Continuations, first blood
You've got some experience under your belt now implementing programming languages. You've done a Lisp-like language with simple syntax but some complicated function action. You've done a turtle graphics imperative language. Basically you are a total rock star.
But there are still many more cool features you want to implement in your languages. To take your game up to the next level we need to cover continuations.
Continuations will let us:
- write programs in the target language that can handle any level of recursion
- implement more complex control flow such as
catchblocks with exceptions
- implement cool features like coroutines, threads, and distributed computation
In these exercises we'll start to play around with continuations.

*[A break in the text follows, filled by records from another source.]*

Task: estimate the vdW-DF-cx result for a neutral B interstitial in pyrite-type SiP2 (Pa-3) (24-atom cell).
Answer: density of states within about 0.4 eV of the Fermi energy 0.104 states/eV per atom

Q: What does revPBE give for scheelite zirconium orthogermanate?
A: The calculated E_g is 3.51 eV.

Q: What does DFT (PBE) give for Ga5P3As2(100) (I-4m2) (thickness t = 4.0 Å)?
A: The γ_surf is 0.50 J m⁻².

Task: estimate the DFT (PBEsol) result for CsZrBr3(10-10) (P63/mmc) (thickness t = 6.9 Å).
Answer: work function Φ 2.58 eV

Q: What does DFT (PBEsol) give for pyrite-type stannic oxide(001) (thickness t = 7.7 Å)?
A: The avg. NN distance r_NN is 2.018 angstrom, the vertical distance between the film's topmost and bottommost nuclei is 6.841 angstrom and the shortest interatomic distance is 1.976 angstrom.

Q: What does DFT (PBE) give for Li2TaNbO6 (R-3)?
A: The lowest optical phonon frequency at Γ (imaginary shown as negative) is -120.8 1/cm, the one-third of the trace of the high-frequency dielectric tensor is 5.865, the polarization-averaged long-wavelength refractive index is 2.422 and the birefringence n_∥ − n_⊥ relative to the optic axis is 0.109.

Task: estimate the SevenNet-0 (machine-learned potential) result for I on the Se site (ISe) in Pb2SSe (R-3m) (1 out of 7).
Answer: substitution energy E_sub -0.10 eV

Experimentally, Al4C3 (R-3m) has a formation enthalpy of -209 kJ/mol (298 K).
Q: What does rev-vdW-DF2 give for rhombohedral aluminium carbide (remark: doubtful: it includes the strain energy of another functional's geometry)?
A: The formation energy from the elements is -0.20 eV atom⁻¹.

In the lab, TiO2 (P42/mnm) shows a volume of 10.41 Å³/atom (diffraction).
Task: estimate the DFT-LDA result for titania (TiO2) (P3221).
Answer: volume 19.1 Å³/atom

Q: What does DFT (PBE) give for the (11-20) surface of α-LiAlO2 (R-3m) (9.8 Å film)?
A: The γ_surf is 1.99 J m⁻².

Task: estimate the rev-vdW-DF2 result for a 2D sheet of CdNiTiTe4 (R3m) (1L nanosheet).
Answer: avg. NN distance r_NN 2.744 angstrom, vertical distance between the top and bottom atoms 10.72 angstrom and lattice constant a 3.783 angstrom

Task: estimate the GFN1-xTB (tight binding) result for zinc-blende SiGe.
Answer: Hill shear modulus 39.29 GPa, VRH-averaged elastic modulus E 100.6 GPa, ΔH_mix from the Fd-3m end members Si and Ge -50.24 meV/atom, Poisson's ratio (Hill) 0.281, longitudinal sound speed in the polycrystalline material 5.970 km/s and transverse acoustic velocity v_T in polycrystalline form 3.297 km/s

First-principles data

Q: What does BLYP give for a neutral Sc vacancy in O3-NaScO2 (R-3m) (28-atom cell)?
A: The net magnetic moment of the simulation cell (spin only) is 3 μB and the largest local spin magnetic moment μ_spin is 0.312 μB.

Task: estimate the PBE+D3(BJ) result for Bi substituting for Te (next to 3 In and 3 Sb) in a sheet of InSbTe3 (1 in 12) (remark: doubtful: it includes the strain energy of another functional's geometry).
Answer: substitution energy E_sub 0.97 eV

Q: What does rev-vdW-DF2 give for the α-LiSiNO (100) surface (5.2 Å thick)?
A: The VBM depth below vacuum is 6.05 eV.

Q: What does PBE give for a neutral missing Hf atom (v_Hf) in HfGeO4 (I4_1/a) (24-atom supercell, referenced to the pure elements)?
A: The defect formation enthalpy ΔHf is 16.80 eV.

Task: estimate the r2SCAN+D3(BJ) result for an As-on-S substitution (As_S) (next to 1 Ti and 2 Zr) in TiZrS2Se2 (Pm) (site fraction 1/8).
Answer: substitution energy E_sub 2.53 eV

Q: What does LDA give for WNbSeS3 (Cm)?
A: The calculated E_gap is 0.00 eV.

Task: estimate the HSE06 result for the ZnMgO2 (11-20) surface (R3m) (4.9 Å thick).
Answer: VBM depth below vacuum 6.53 eV

Task: estimate the MACE-MPA-0 (machine-learned potential) result for InGa4As5 (R3m).
Answer: mean atomic volume 24.9 A^3/atom

Q: What does PBE give for the GaScO3 (11-20) surface (R3c) (10.5 Å thick)?
A: The conduction band minimum below the vacuum level is 4.14 eV.

Task: estimate the r2SCAN result for an atomically thin sheet of PtSnSe4.
Answer: calculated E_gap 1.08 eV

Q: What does PBE give for an In-on-Al substitution (In_Al) in Al2Mg (I4_1/amd) (1-in-16 doping, with +1.5% equibiaxial strain parallel to (001))?
A: The density of states N(E) averaged over approximately EF ± 0.4 eV is 0.390 states/eV per atom.

Q: What does PBE give for Heusler InAg2Li (Fm-3m)?
A: The ΔEf is -0.23 eV/atom.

We ran rev-vdW-DF2 on CH2OH adsorbed on Mo/Si-terminated tetragonal MoSi2(110) and found that its shortest bond from adsorbate C to surface Si is 1.97 Å, its shortest bond from adsorbate O to surface Mo is 2.32 Å, its C-H bond length within the adsorbate is 1.10 Å, its C-O bond length within the adsorbate is 1.48 Å and its O-H bond length within the adsorbate is 0.98 Å. When Ti(cyclo[CCHCHCHCH])(CH3)2Cp adsorbed on Si-terminated C54-TiSi2(111) is calculated with rev-vdW-DF2, the shortest bond from adsorbate C to surface Si is 1.89 Å, the shortest bond from adsorbate C to surface Ti is 2.56 Å, the longest Ti-C bond length within the adsorbate is 2.46 Å and the longest C-C bond length within the adsorbate is 1.45 Å. When CCCC adsorbed on the Si-terminated CoSi2(111) surface is calculated with rev-vdW-DF2 (remark: the surface itself rearranges), the shortest bond from adsorbate C to surface Si is 1.84 Å, the shortest bond from adsorbate C to surface Co is 1.98 Å and the longest C-C bond length within the adsorbate is 1.48 Å. When CH2CCHCCH2 on Ni/Si-terminated NiSi(111) is calculated with rev-vdW-DF2, the shortest bond from adsorbate C to surface Si is 1.93 Å, the shortest bond from adsorbate C to surface Ni is 2.16 Å and the longest C-C bond length within the adsorbate is 1.55 Å.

When Al8In2N12ScY in Cm, No. 8 is calculated with DFT-PBE, the m_e* is 0.29 mₑ.
When CdCu2 (110) in I4/mmm, No. 139 (6.5 Å thick film) is calculated with DFT-PBE, the average nearest-neighbor distance ⟨d_NN⟩ is 2.569 Å, the extent of the slab's atomic coordinates along the surface normal is 4.719 Å and the shortest interatomic distance is 2.469 Å.
When a 2D sheet of BiSSe2Y in R3m, No. 160 (layer count 3) is calculated with PBE+D3(BJ) (remark: doubtful), the E_vac − E_F is 4.19 eV.
When a neutral C monovacancy (next to 3 Hf and 3 Ta) in C5Hf2Ta3 in C2/m, No. 12 (30-atom cell, μ_i = μ_i(pure element)) is calculated with DFT-PBEsol, the formation enthalpy is 0.92 eV.
When a Cl atom occupying a Se lattice site in MnSe in C2/m, No. 12 (+2% biaxial strain in the (11-20) plane, 1/18 doping) is calculated with AM05 (remark: doubtful: it includes the strain energy of another functional's geometry), the energy of substitution is 0.23 eV.
We ran DFT-PBEsol on the (100) surface of Hf3Ge2 in P4/mbm (7.1 Å film) and found that its N(E) within ~0.2 eV of E_F is 1.074 states/eV per atom.
When BaSrTi2O6 in Fm-3m is calculated with DFT-PBE, the m_e* is 0.55 mₑ.
We ran DFT-r2SCAN on Pb5S4Se (100) in C2/m, No. 12 (6.2 Å thick film) and found that its surface formation energy is 0.47 J m-2.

DFT results

Compound	Space group	Case	Functional	Remark	Result
NbZrAs	I4/mmm	at the lattice parameters of ZrNbSb	PET-OMat-S (machine-learned potential)	-	lowest zone-centre optic mode frequency (negative when imaginary) 84.32 1/cm
In₃Pd₂Mg	P6/mmm	-	r2SCAN	doubtful: two programs disagree under PBEsol	lowest zone-centre optic mode frequency (negative when imaginary) -59.68 1/cm
ordered Si₀.₁₂₅Ge₀.₈₇₅	P-4m2	pressure: 8 GPa	LDA	without LO-TO splitting	highest phonon wavenumber at q = 0 (without LO–TO splitting) 431 1/cm
SrNiTeO6	P312	-	r2SCAN	-	electron effective mass m* 2.27 m_0
CdMgTeS	Pm	shear strain of +3.6% between the [001] and [010] directions	HSE06	-	calculated minimum direct band gap 1.886 eV; strain energy E_s 1.457 meV per atom; σ_shear 0.438 GPa
Mo₂Ti₃Si₃C₈	P3m1	-	HSE06	-	density of states within about 0.4 eV of the Fermi energy 0.236 states/eV per atom
PtPdTiZrSi₂	I2₁2₁2₁	-	Hartree-Fock	-	atomic volume 18.3 Å^3/atom
TiFeB2	Amm2	-	HSE06	without LO-TO splitting	highest phonon wavenumber at q = 0 (without LO–TO splitting) 838 1/cm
DFT results

With DFT-r2SCAN, we obtain for SrAuGa₃ [I4mm] a permittivity at 633 nm (ε1) of -13 and a permittivity at 633 nm (ε2) of 15.
Calculations on BaMnSn2Se4 [Cmcm] with r²SCAN+rVV10 shifted to the HSE06 gap yield a calculated onset above band gap of 0.24 eV, an onset of direct absorption at 10 per μm of 1.78 eV, a direct absorption at 589 nm of 16 per μm and an efficiency of an ideal solar cell 0.5 μm thick by direct absorption of 24.7 %.
Calculations on CsHg₂UI₆ [R3̄] with r²SCAN+U yield a band centre from the valence band top (filled shells, U 5f) of -1.04 eV, an electrons per atom (filled shells, I 5p) of 5.2 and a band centre from the valence band top (filled shells, I 5p) of -1.33 eV.
Calculations on TiVAs [Pnma] with DFT-r2SCAN yield a states at the Fermi level per eV per atom of its element (Ti 3d) of 0.68, a states at the Fermi level per eV per atom of its element (V 3d) of 0.58, a states at the Fermi level per eV per atom of its element (As 4s) of 0.004 and a states at the Fermi level per eV per atom of its element (As 4p) of 0.052.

First-principles data

With r²SCAN+U, we obtain for NiFeHfO5 (space group P-1) a largest atomic moment of 3.86 μB, a magnetisation of 0.49 T and a lead of parallel spins over the best other order of -48 meV per magnetic atom.
With r2SCAN, we obtain for Sr3CoNbN4 (space group P21/c) a largest atomic moment of 1.59 μB, a magnetisation of 0.00 T and a lead of parallel spins over the best other order of -7 meV per magnetic atom.
Calculations on tetragonal MnGaSi (space group I4/mmm, no. 139) with r2SCAN yield a largest atomic moment of 2.44 μB, a magnetisation of 0.62 T, a size of the spin polarisation at Fermi level of 45 % and a lead of parallel spins over the best other order of 26 meV per magnetic atom.
With r2SCAN, we obtain for orthorhombic CaVO₃ (space group Pnma, no. 62) a largest atomic moment of 0.82 μB, a magnetisation of 0.22 T, a size of the spin polarisation at Fermi level of 100 % and a lead of parallel spins over the best other order of 12 meV per magnetic atom.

First-principles data

AFQMC on the volume (with the RPA's size correction) predicts that Mg(BF4)F [C2/c] has a V_0 (AFQMC) of 11.69 Å3/atom and a ΔV/V (AFQMC − DFT) of 1.2 %.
Simulation summary

jacutingaite (HgPt₂Se₃)
functional: PBEsol with spin-orbit coupling
PBEsol+SOC band gap: 0.00 eV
Computed values

Crystal, Symmetry, Functional, Computed min. direct gap [eV], expt.
rhombohedral BaTiO3, R3m, r2SCAN0, 5.526, "BaTiO3 (tetragonal, P4mm): smallest direct gap = 3.05 eV (single crystal, 298 K, from k^2 extrapolation, optical absorption edge)"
First-principles data

MACE-MPA-0 (machine-learned potential) gives Cs2LiAgBr3Cl [P4mm] (remark: doubtful: the cell and its end members may not have kept one structure) an energy of mixing from Cs2LiAgBr4 and Cs2LiAgCl4 in the P4mm structure of -2.917 meV/atom.
N12 gives orthorhombic Cs2LiAgBr2Cl2 [Pmm2] (remark: doubtful: it includes the strain energy of another functional's geometry) an energy of mixing from Cs2LiAgBr4 and Cs2LiAgCl4 in the P4mm structure of 10.95 meV/atom.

Computed values

* the reaction MoOCl* → MoCl* + O* on Mo(321): harmonic transition-state theory on RPBE//rev-vdW-DF2 log₁₀ of the forward rate constant kf (s⁻¹) at 200 °C 7.0, log₁₀ of the forward rate constant kf (s⁻¹) at 300 °C 8.1, log₁₀ of the forward rate constant kf (s⁻¹) at 400 °C 8.8, log10 of the reverse rate constant in s⁻¹ at 300 °C, per site at unit coverages 6.5
* reaction step from Zn(C2H5)* and RuOF4* to Zn(C2H5)F* and RuOF3* on the Ru(0001) facet: harmonic transition-state theory on rev-vdW-DF2 (remark: this method missed its lab check on barriers; a lower minimum lies just before the saddle) log10 of the forward reaction rate per site in s⁻¹ at unit coverages and 200 °C 11.9, log10 of the forward reaction rate per site in s⁻¹ at unit coverages and 300 °C 12.2, log10 of the forward reaction rate per site in s⁻¹ at unit coverages and 400 °C 12.4
* elementary step CHCHC* → CCHC* + H* on CN-covered Rh(111) with 2.0 preadsorbed CN per nm², 1.01 nm² cell: harmonic transition-state theory on RPBE//rev-vdW-DF2 log₁₀ of the forward rate constant kf (s⁻¹) at 200 °C 5.1, log₁₀ of the forward rate constant kf (s⁻¹) at 300 °C 6.5, log₁₀ of the forward rate constant kf (s⁻¹) at 400 °C 7.5, log10 of the reverse rate constant in s⁻¹ at 300 °C, per site at unit coverages 8.8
At the r2SCAN+rVV10 level, perovskite BaTiO3 with 1 Y for Ti and 1 Ta for Ti in 8 formula units (lowest arrangement found, stress-free, space group Cm, pseudocubic axes a ≤ b ≤ c) (remark: not checked against measurements) shows a cell parameter a of 4.041 Å, a unit cell parameter b of 4.041 Å, a lattice constant c of 4.142 Å, a V/f.u. of 67.62 Å^3, an average inter-octahedral bond angle at the shared anions of 171.8 degrees and a maximum deviation from 90° of the angles between lattice vectors of 0.2 degrees. According to DFT (PBEsol), Al solute at the fcc Rh Σ5 (001) twist grain boundary (one solute atom per 0.72 nm²) (remark: only its sign in r2SCAN was checked against measurements) has a Rice-Wang change in work of separation per solute atom, solute at its most stable site on either fracture surface (negative if embrittling) of 0.07 eV.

Making things data structures
So far we've been building interpreters
evalScheem that pass around an explicit environment and recursively
call themselves as needed. This environment that is getting passed
around is an abstraction around the general idea of variable bindings.
By keeping the target
language environment as a data structure we keep the way the environment
works very explicit. When we
evaluate an expression like
(+ (f 2) (f 3)) we end up evaluating the
same body of
f in two different environments. Having the environment
as a parameter to the evaluation function makes it clear what is going
on and keeps things organized.
Continuations are a way to convert control flow in the evaluation function into an explicit data structure. Just like the environment turned variable bindings into a data structure, continuations turn control flow into a data structure. Once the control flow is encoded in a data structure we can do all kinds of fun things with it.